During the task, monocular eye movements of the left eye were collected using the EyeLink 1000 at a sample rate of 1000 Hz (SR Research, Ottawa, Ontario, Canada). Participants were seated 550 mm away from a 1680 x 1050 pixels (474 x 297 mm) computer monitor. The participants’ heads were stabilized using a chin and forehead rest. The eye tracker was calibrated to the participants eye movements following a 9-point calibration procedure. Afterwards, a validation procedure was conducted to ensure the accuracy of the eye movement data.

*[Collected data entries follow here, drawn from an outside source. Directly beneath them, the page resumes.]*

Estimated by a model fitted to DFT

Calculations on HfIr3(110) (Pm-3m)/CsCl(110) (Pm-3m) with ML-estimated r²SCAN+rVV10 (remark: this method failed a lab check: work of separation) yield an ideal work of separation (W_sep) of 1.2 J/m2. With ML-estimated r²SCAN+rVV10, we obtain for ThN(111) (Fm-3m)/KBr(100) (Fm-3m) (remark: this method failed a lab check: work of separation) an ideal work of separation (W_sep) of 0.3 J/m2. Calculations on Ca(100) (Fm-3m)/Ba2PdF6(100) (Cmce) with ML-estimated r²SCAN+rVV10 (remark: this method failed a lab check: work of separation) yield an ideal work of separation (W_sep) of 2.9 J/m2. With ML-estimated r²SCAN+rVV10, we obtain for K(100) (Im-3m)/HfIr3(100) (Pm-3m) an ideal work of separation (W_sep) of 1.6 J/m2. With ML-estimated r²SCAN+rVV10, we obtain for HfN(100) (Fm-3m)/Th(100) (Fm-3m) an ideal work of separation (W_sep) of 2.2 J/m2. With ML-estimated r²SCAN+rVV10, we obtain for NbIr(100) (P4/mmm)/Bi2GeTe4(0001) (R-3m) (remark: this method failed a lab check: work of separation) an ideal work of separation (W_sep) of 2 J/m2. Calculations on SrAg5(0001) (P6/mmm)/As(0001) (R-3m) with ML-estimated r²SCAN+rVV10 yield an ideal work of separation (W_sep) of 1 J/m2. Calculations on SrZrO3(010) (Pnma)/MgO(100) (Fm-3m) with ML-estimated r²SCAN+rVV10 yield an ideal work of separation (W_sep) of 2 J/m2. With ML-estimated r²SCAN+rVV10, we obtain for LaOF(100) (P4/nmm)/ZnCl2(110) (Pna21) an ideal work of separation (W_sep) of 0.4 J/m2. With ML-estimated r²SCAN+rVV10, we obtain for MgGeAs2(110) (I-42d)/CdSnP2(110) (I-42d) an ideal work of separation (W_sep) of 1.5 J/m2. With ML-estimated r²SCAN+rVV10, we obtain for Pnma TiB(210) on P212121 BeO2H2(001) (remark: this method failed a lab check: work of separation) an ideal work of separation (W_sep) of 1.5 J/m2. Calculations on Hf3Al3C5(0001) (P63/mmc)/Si2N2O(010) (Cmc21) with ML-estimated r²SCAN+rVV10 (remark: this method failed a lab check: work of separation) yield an ideal work of separation (W_sep) of 2.7 J/m2. With ML-estimated r²SCAN+rVV10, we obtain for P63/mcm Zr5Ge3(10-10) on Pm-3m NbRh3(110) an ideal work of separation (W_sep) of 4.8 J/m2. With ML-estimated r²SCAN+rVV10, we obtain for P63/mmc PtSn(10-10) on Pnma IrSi(010) an ideal work of separation (W_sep) of 2.2 J/m2. Calculations on Ta2C(0001) (P-3m1)/TaTe2(20-1) (C2/m) with ML-estimated r²SCAN+rVV10 yield an ideal work of separation (W_sep) of 1.8 J/m2. Calculations on Na(111) (Im-3m)/PtAl(111) (P213) with ML-estimated r²SCAN+rVV10 yield an ideal work of separation (W_sep) of 1.7 J/m2.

Approximate values: calculated results with some random noise added.

[approximate PBE0] The (0/-1) thermodynamic transition level above the valence band edge for a B monovacancy in h-boron nitride (P6<sub>3</sub>/mmc) (remark: v_B can rearrange into a lower defect) is 1.85 eV.
The approximate r2SCAN meta-GGA result for the ΔE<sub>seg</sub> (bulk Ge → interface) of In_Ge or In_Si at the Ge/Si(111) interface (1.95×10¹⁴ cm⁻²) is 0.1 eV.
According to approximate HSE06 hybrid DFT, the metastable (+1/0) thermodynamic transition level below the conduction band edge for a complex of a substitutional Si impurity at the Ga site and the O self-interstitial in InGaZnO<sub>4</sub> (indium gallium zinc oxide) (P2/m, modeled as an ordered alloy) equals 0.4 eV.
[approximate HSE06 hybrid DFT] The (+1/0) thermodynamic transition level below the conduction band edge for a complex of a substitutional Sc impurity at the Al site and the N self-interstitial in wurtzite aluminium nitride (P6<sub>3</sub>mc) is 3.86 eV.
Checked the approximate r2SCAN meta-GGA vacancy formation energy for diffusion of Mo-site vanadium via Mo vacancies in bcc molybdenum and got 3.16 eV.
Using approximate r2SCAN+rVV10 with HSE06 band edges, we find that the CBO (top layer relative to the bottom layer) for MoTeS on CdI2 is about -0.74 eV.
The entry for Ti on Hf's site in monoclinic HfO2 (P21/c) records the approximate PBE0 (+1/0) thermodynamic transition level above the valence band edge as 0.95 eV.
For a system consisting of a complex of a substitutional Si impurity at the Hf site and the O self-interstitial in monoclinic hafnium(IV) oxide (P2<sub>1</sub>/c), the approximate HSE06 hybrid DFT (0/-2) thermodynamic transition level below the conduction band edge is about 3.10 eV.
The p-type Schottky barrier that approximate r2SCAN+rVV10 with HSE06 band edges assigns to 413 MAX phase AlTi<sub>4</sub>N<sub>3</sub> (0001)/orthorhombic perovskite NdRhO<sub>3</sub> (100) (remark: this method failed a lab check: a barrier's change between two metals on one substrate; 4f levels left out) is about 1.5 eV.
The approximate r2SCAN meta-GGA minimum segregation energy for Al-doped W at 400 K is -0.70 eV.

Surrogate-model predictions

Crystal  System  Method  Result
polar orthorhombic HfO2  Te_O–V_O pair, q = +2  ML-estimated r2SCAN  diffusion barrier 2.68 eV
4H-SiC  +1 state of O(C) diffusing via V(C)  ML-predicted r2SCAN  long-range migration barrier 4.11 eV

Estimated by a model fitted to DFT

When Au(100)/CsAgO(110) is calculated with surrogate r2SCAN+rVV10 (remark: this method failed a lab check: work of separation), the ideal work of separation (W_sep) is 0.66 J m⁻².
We ran surrogate r2SCAN+rVV10 on I4/mcm Ta2B(001) on Im-3m Ta(110) and found that its ideal work of separation (W_sep) is 5.42 J m⁻².
We ran surrogate r2SCAN+rVV10 on CuBr(111)A/LaOF(101) and found that its ideal work of separation (W_sep) is 0.7 J m⁻².
When Sc5Ge3(0001)/AgBr(111) is calculated with surrogate r2SCAN+rVV10 (remark: this method failed a lab check: work of separation), the ideal work of separation (W_sep) is 2.05 J m⁻².
When P-3m1 Sm2O2Se(01-11) on F-43m ZnS(100) is calculated with surrogate r2SCAN+rVV10, the ideal work of separation (W_sep) is 0.67 J m⁻².
When PtAl(100)/TaS2(0001) is calculated with surrogate r2SCAN+rVV10, the ideal work of separation (W_sep) is 1.17 J m⁻².
When SiO2(100) (I-42d)/Te(10-10) is calculated with surrogate r2SCAN+rVV10, the ideal work of separation (W_sep) is 1.03 J m⁻².
We ran surrogate r2SCAN+rVV10 on RuO2(101)/TiAl(001) and found that its ideal work of separation (W_sep) is 6.68 J m⁻².
We ran surrogate r2SCAN+rVV10 on Ca(100)/MgCu2(100) and found that its ideal work of separation (W_sep) is 1.91 J m⁻².
When the Hf-terminated HfB2(0001)/Os(0001) interface is calculated with surrogate r2SCAN+rVV10 (remark: this method has passed no lab check, and failed one on pairs that react), the separation work is 5.87 J m⁻².
We ran surrogate r2SCAN+rVV10 on LaOCl(001)/PrScO3(101) and found that its ideal work of separation (W_sep) is 0.74 J m⁻².
We ran surrogate r2SCAN+rVV10 on Hf(10-10)/RbDyS2(10-14) (remark: this method failed a lab check: work of separation) and found that its ideal work of separation (W_sep) is 1.74 J m⁻².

The collected gaze samples and target bullseye positions were converted to degrees of visual angle (dva) based on the recording set-up (e.g., distance the participant was seated from the computer).
B. Processing eye movement data
Participants with more than 10% of gaze samples missing, which may be missing as a result of blinking or partial occlusions of the eye as described by the authors of GazeBase (
Griffith et al., 2021), were removed from the analysis. Only 10 participants met the more than 10% missing samples criteria. As a result, only eye movements from 312 out of 322 participants were included in the final analysis.
The I-VT algorithm was applied to identify eye fixations and saccadic movements from the participant’s eye movements. A minimum eye fixation duration of 60 milliseconds (ms) was used, the default value in the Tobii implementation of the I-VT algorithm (e.g.,
Olsen, 2012). As the goal of the present work was to identify the range of acceptable gaze velocity thresholds, the I-VT algorithm was applied using a range of gaze velocity thresholds between 10 °/s and 400 °/s in increments of 10 °/s. Prior studies investigating the impact of the gaze velocity threshold have used similar threshold ranges. For instance,
Larsson (
2010) used a range between 0 °/s and 400 °/s while
Komogortsev et al. (
2010) used a range between 5 °/s and 300 °/s.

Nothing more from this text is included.